One way to grapple with this problem is to use statistical analysis of an interpreted (via RelEx2Logic) text corpus to identify words and syntactic structures that tend to have similar meanings.

This process is a subset of the unsupervised language learning algorithm described in http://arxiv.org/abs/1401.3372 . However, it seems of value on its own, apart from the context of unsupervised language learning, simply as a method of creating categories and SimilarityLinks to be used in reasoning about Atoms derived from text via RelEx2Logic.

A Method for Deriving Semantic Similarities Between Syntactic Constructs

The method I'm thinking of is, roughly, as follows.

Define a linguistic-semantic (LS) pattern as a sub-hypergraph of the Atomspace whose nodes are all either: a) variables, or b) ConceptNodes referring to WordNode, or senses of WordNodes.

A simple example would be

EvaluationLink
    PredicateNode [1]
    ConceptNode [2]
    VariableNode [3]

ReferenceLink [1] (WordNode "eat")
ReferenceLink [2] (WordNode "person")

This LS pattern denotes, conceptually: Things that people eat.

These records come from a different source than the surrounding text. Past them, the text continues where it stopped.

compound & symmetry & case & theory & remark & result \\
\hline
Si0.9375Sn0.0625/Si0.28125Ge0.59375Sn0.125 on Si0.5Ge0.5(001) & - & - & ML-HSE06 with spin–orbit coupling & this method failed a lab check & VBO (Si$_{0.9375}$Sn$_{0.0625}$ − Si$_{0.28125}$Ge$_{0.59375}$Sn$_{0.125}$) -0.7 eV \\
fcc Pt & - & gallium dissolved at low concentration & ML-r2SCAN & - & heat of solution with respect to the pure elemental solute -1.8 eV \\
La2MgN2 & I4/mmm & (112) surface & ML-r2SCAN & - & workfunction 2.4 eV \\
Zn4TeSe3 & P-43m & Ni on Zn's site & ML-r²SCAN+rVV10 with HSE06 band edges & further charges may be stable & charge-state transition level (0/-1) referenced to the VBM 1.6 eV \\
GdSi contact to AlN(10$\bar{1}$0) & - & - & ML-r²SCAN with HSE06 band edges & this method failed a lab check; 4f levels left out & Schottky barrier height for electrons 2.5 eV \\
ZrO$_{2}$(100) [P4$_{2}$/nmc] deposited on Pa(110) [I4/mmm] & - & - & ML-r²SCAN+rVV10 & this method failed a lab check & interfacial work of separation 2.2 J m⁻² \\
Bi$_{2}$Te$_{3}$ monolayer on a TaSe$_{2}$ electrode & - & - & ML-r²SCAN+rVV10 with HSE06 band edges & this method failed a lab check & Schottky barrier height for electrons 0.3 eV \\
triclinic InGd$_{7}$H$_{8}$Br$_{8}$N$_{8}$ & P$\bar{1}$ & - & ML-r²SCAN+rVV10 & - & elastic shear modulus 15 GPa \\
orthorhombic SnTbCl$_{5}$ & P2$_{1}$2$_{1}$2$_{1}$ & (110) face & ML-r2SCAN & - & surface energy σ 0.1 J m⁻² \\
rhombohedral NbHfSi$_{2}$N$_{5}$ & R3m & (0001) face & ML-r²SCAN+rVV10 & - & ionization potential 5.4 eV \\
Cu host with Bi solute at T = 450 K & - & - & ML-r2SCAN & - & ΔG$_{seg}$ (bulk → GB) -1.0 eV \\
Os3Ba on amorphous SiO2 & - & - & ML-r2SCAN & a learned potential made the glass; this method failed a lab check & WF_eff 2.9 eV \\
monoclinic Sc$_{3}$YTe$_{6}$ & C2/m & (010) face & ML-r2SCAN & - & ionization potential 5.3 eV \\
HfN contact to Si(111), with segregated Ba & - & - & ML-r²SCAN with HSE06 band edges & this method failed a lab check & Schottky barrier height for electrons 0.5 eV \\
monoclinic TaMgLaBaO$_{6}$ & Pc & (111) face & ML-r2SCAN & - & surface energy σ 1.3 J m⁻² \\
amorphous Mg0.9Ge0.1O1.1 on Ga2AsP & - & - & ML-r²SCAN with hybrid band edges & a learned potential made the glass; this method failed a lab check & CBO (Mg$_{0.9}$Ge$_{0.1}$O$_{1.1}$ − Ga$_{2}$AsP) 1.0 eV \\
wurtzite-structured BeO(11$\bar{2}$0) covered by Au(111) & - & - & ML-r²SCAN+rVV10 & this method failed a lab check & interfacial work of separation 0.5 J m⁻² \\
amorphous silicon-antimony-tellurium-selenium (10 at.% Si, 9 at.% Sb, 63 at.% Te and 18 at.% Se) & - & - & an ML model of a learned potential & - & density (d) 5.1 g/cm³ \\
monoclinic Ga$_{2}$Ag$_{2}$TeS$_{3}$ & C2 & (100) face, from the bulk band edges & ML-HSE06 & - & ionization potential 6.2 eV \\
amorphous Si-Y-Al-O (cation ratio Si:Y:Al = 50:32:18) & - & - & ML-HSE06 & a learned potential made the glass & estimated electronic gap counting tail states 5.7 eV \\
monoclinic Cd$_{5}$SrS$_{6}$ & C2/m & - & ML-HSE06 & - & high-frequency dielectric constant ε$_{∞}$ 6.6 \\
triclinic Yb(BrO$_{3}$)$_{3}$·2H$_{2}$O & P$\bar{1}$ & - & ML-r²SCAN+rVV10 & - & estimated bandgap 0.8 eV \\
monolayer WSSe (Se side down) on Rh(100) & - & - & ML-r²SCAN+rVV10 & - & unrelaxed interfacial cleavage energy 1.4 J m⁻² \\
Ga$_{2}$O$_{3}$(100) (β-gallia type) covered by Zr(0001) & - & - & ML-r²SCAN+rVV10 with HSE06 band edges & - & Schottky barrier height for electrons 0.1 eV \\
monoclinic Bi$_{2}$CaSrNa$_{6}$O$_{10}$ & C2 & - & ML-HSE06 & - & estimated bandgap 2.9 eV \\
Ge4Te3S & R3m & neutral Te vacancy, Te-rich & ML-r²SCAN+rVV10 & - & defect formation energy 1.7 eV \\
hexagonal TlIO$_{5}$C & P6$_{3}$/mmc & - & ML-r2SCAN & - & CBM effective mass 0.9 m0 \\
orthorhombic AlMg$_{2}$SbN$_{4}$ & Pmn2$_{1}$ & Al$_\text{Mg}$ defect & ML-r²SCAN with HSE06 band edges & further charges may be stable & charge-state transition level (+1/0) referenced to the VBM 3.0 eV \\
triclinic CuZn$_{2}$TeO$_{6}$ & P$\bar{1}$ & - & ML-r²SCAN and HSE06 & - & static dielectric constant 11 \\
Ca2CoRuGa4 & C2 & - & ML-r2SCAN & - & free-carrier plasma frequency 2.6 eV \\
orthorhombic Be$_{17}$Tc$_{2}$ & Fdd2 & - & ML-r2SCAN & - & resistivity ρ at 300 K 27 μΩ cm \\
RbK2Tl3Cl6 & C2/m & - & ML-r²SCAN+rVV10 & - & E$_{form}$ -1.7 eV atom⁻¹ \\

Estimates from a network trained on simulations for possibly hypothetical materials.

When the Ta₃N₅ (110)/Ge (111) interface is calculated with ML-r2SCAN+rVV10 with HSE06 band edges, the valence offset (film less substrate) is -1.91 eV.
We ran ML-r2SCAN+rVV10 with HSE06 band edges on a Sb₂Te (0001) contact to CaS (100) (remark: this method failed a lab check) and found that its electron barrier is 2.14 eV.
When a fluorine atom occupying a selenium lattice site in orthorhombic FeSe₂ (space group Pnnm, orthorhombic) is calculated with ML-HSE06 (remark: further charges may be stable), the transition level above valence band (0/-1) is 1.03 eV.
We ran ML-r2SCAN with HSE06's shift on amorphous B70Al30 oxynitride with 50% N (remark: a learned potential made the glass; this method failed a lab check) and found that its predicted Tauc gap is 4.92 eV.
When Al0.625Ga0.375As0.625Sb0.375/Al0.25Ga0.75As0.4375Sb0.5625 on GaAs(110) is calculated with ML-HSE06 + SOC (remark: this method failed a lab check), the electron barrier from the first layer into the second is 0.06 eV.
We ran ML-r2SCAN on amorphous Si81Mg19 oxynitride with 20% N (remark: a learned potential made the glass) and found that its formation energy is -2.48 eV/atom.
When 3C-SiC (001) with an Y₅Si₃ overlayer is calculated with ML-r2SCAN with HSE06 band edges (remark: this method failed a lab check), the electron barrier is 0.39 eV.
When a neutral vacant tellurium site in monoclinic AgZnGeTe₃ (space group P2₁/c, monoclinic) (Te-rich) is calculated with ML-r2SCAN, the formation energy is 1.38 eV.
We ran ML-r2SCAN+rVV10 on monoclinic Mg₂ZnSe₆ (space group P2₁/c, monoclinic) (temperature: 300) and found that its mean lattice thermal conductivity with one isotope of each element at 300 K by the Boltzmann equation in r2SCAN is 2.06 W/(m K).
We ran ML-r2SCAN+rVV10 on Au (100) on top of RuGe (100) (remark: this method failed a lab check) and found that its work of separation is 2.61 J/m².
We ran ML-r2SCANh on cubic AgTlGe₂Te₃ (space group P2₁3, cubic) and found that its formation energy is -0.11 eV per atom.
We ran ML-r2SCAN on RbZrF5 (space group P21/c) and found that its electron effective mass is 10.1 electron masses.
When tetragonal BaKrF₈ (space group P422, tetragonal) is calculated with ML-r2SCAN+rVV10, the electron effective mass is 5.2 electron masses.
We ran ML-r2SCAN on orthorhombic V₃Co₁₂Ni₁₅W (space group Immm, orthorhombic) and found that its predicted band gap is 0.00 eV.
We ran ML-r2SCAN with HSE06's shift on glassy Si₀.₇Ti₀.₃Ox (remark: a learned potential made the glass; this method failed a lab check) and found that its predicted Tauc gap is 4.83 eV.
We ran ML-r2SCAN on the tetragonal TlSrHfSbO₆ (0 0 1) surface (space group P4̄2m, tetragonal) (from the bulk band edges) and found that its ionization energy is 5.22 eV.
We ran ML-r2SCAN with HSE06 band edges on an oxygen atom occupying an arsenic lattice site in tetragonal MgAs₂ (space group I4₁22, tetragonal) (in the growth that favours it most) (remark: further charges may be stable) and found that its formation energy with Fermi level in mid gap is 3.65 eV.
We ran ML-r2SCAN with HSE06 band edges on a magnesium atom occupying a gallium lattice site in monoclinic CaGa₂O₄ (space group P2₁/c, monoclinic) (remark: further charges may be stable) and found that its transition level above valence band (0/-1) is 1.53 eV.
When monoclinic Mo₅Co₂Nb₁₂ (space group C2/m, monoclinic) is calculated with ML-r2SCAN, the predicted band gap is 0.00 eV.
We ran ML-r2SCAN+rVV10 on Mo(110) on MgSiN2(100) (β-NaFeO2 structure) (remark: this method failed a lab check) and found that its work of separation is 2.71 J/m².
When K2ZrSe3 (space group P21/c) is calculated with ML-r2SCAN, the bulk modulus is 24.8 GPa.
We ran ML-r2SCAN on the monoclinic Pt₃InSn₅ (3 1 1) surface (space group C2/m, monoclinic) and found that its work function is 4.39 eV.
We ran ML-r2SCAN on glassy Ta₀.₅₂Se₀.₄₈ (remark: a learned potential made the glass) and found that its static dielectric constant is 17.9.
We ran ML-r2SCAN+rVV10 with HSE06 band edges on Co (0001)/1L-SnS₂ (remark: this method failed a lab check) and found that its electron barrier is 0.40 eV.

We can mine frequent LS patterns from the Atomspace using the frequent subhypergraph miner. For instance, in an Atomspace derived from parsing typical corpus, a "Things that people eat" pattern will be frequent, a "Things that gramophones eat" will not.

We can then use these patterns to

  • divide words, and LS subgraphs, into semantic categories.
  • estimate similarities between words, and between LS subgraphs

This would work as follows:

CATEGORIZATION

  • Assign two ConceptNodes to the same category if they occur surprisingly often in the same argument-slot of the same LS pattern, or of LS patterns belonging to the same category
  • Assign two LS patterns to the same category if they, surprisingly often, have ConceptNodes from the same category in a particular one of their argument slots (or in a particular two of their argument slots, etc.)

SIMILARITY ESTIMATION:

  • Increase the degree of IntensionalSimilarity between two ConceptNodes if they occur surprisingly often in the same argument-slot of the same LS pattern, or similar LS patterns
  • Increase the degree of ExtensionalSimilarity between two LS patterns to the extent that the have intensionally similar Atoms in one (or more) of their argument slots

Both categorization and similarity estimation seem valuable here.


Conceptual Example

For example, suppose we have a large corpus containing sentences like:

She grieved her husband.
The woman grieved for her husband.
Bob grieved for his wife.
Husbands complain a lot.
Wives whine a tremendous amount.
Old ladies complain constantly.
Old ladies whine incessantly.
Sally cried over her husband.
Sally cried for her husband.
She is grieving for her dead cat.
She is crying over her dead cat.
He is jumping over the fence.
He jumped over the river.
He jumped over her dead frog.  
He hopped over the fence.
He flew over the river.
The pig ate the frog.
The goat ate the cat.
Ben loves pigs.
Ben really really loves goats.
…


You would expect that the LS patterns corresponding to "grieved for" and "cried over" would get a high similarity between each other, and potentially be assigned to the same category, because they tend to take similar arguments (people tend to grieve for, and cry over, the same things). E.g. "Sally cried over her husband" and "Bob grieved for his wife" would provide evidence for the similarity of "cried over" and "grieved for", because "husband" and "wife" would be recognized as similar, due to "Husbands complain" and "Wives whine" -- which provide evidence for the similarity of "husband" and "wife" because old ladies both complain and whine, giving evidence that "complain" and "whine" are similar….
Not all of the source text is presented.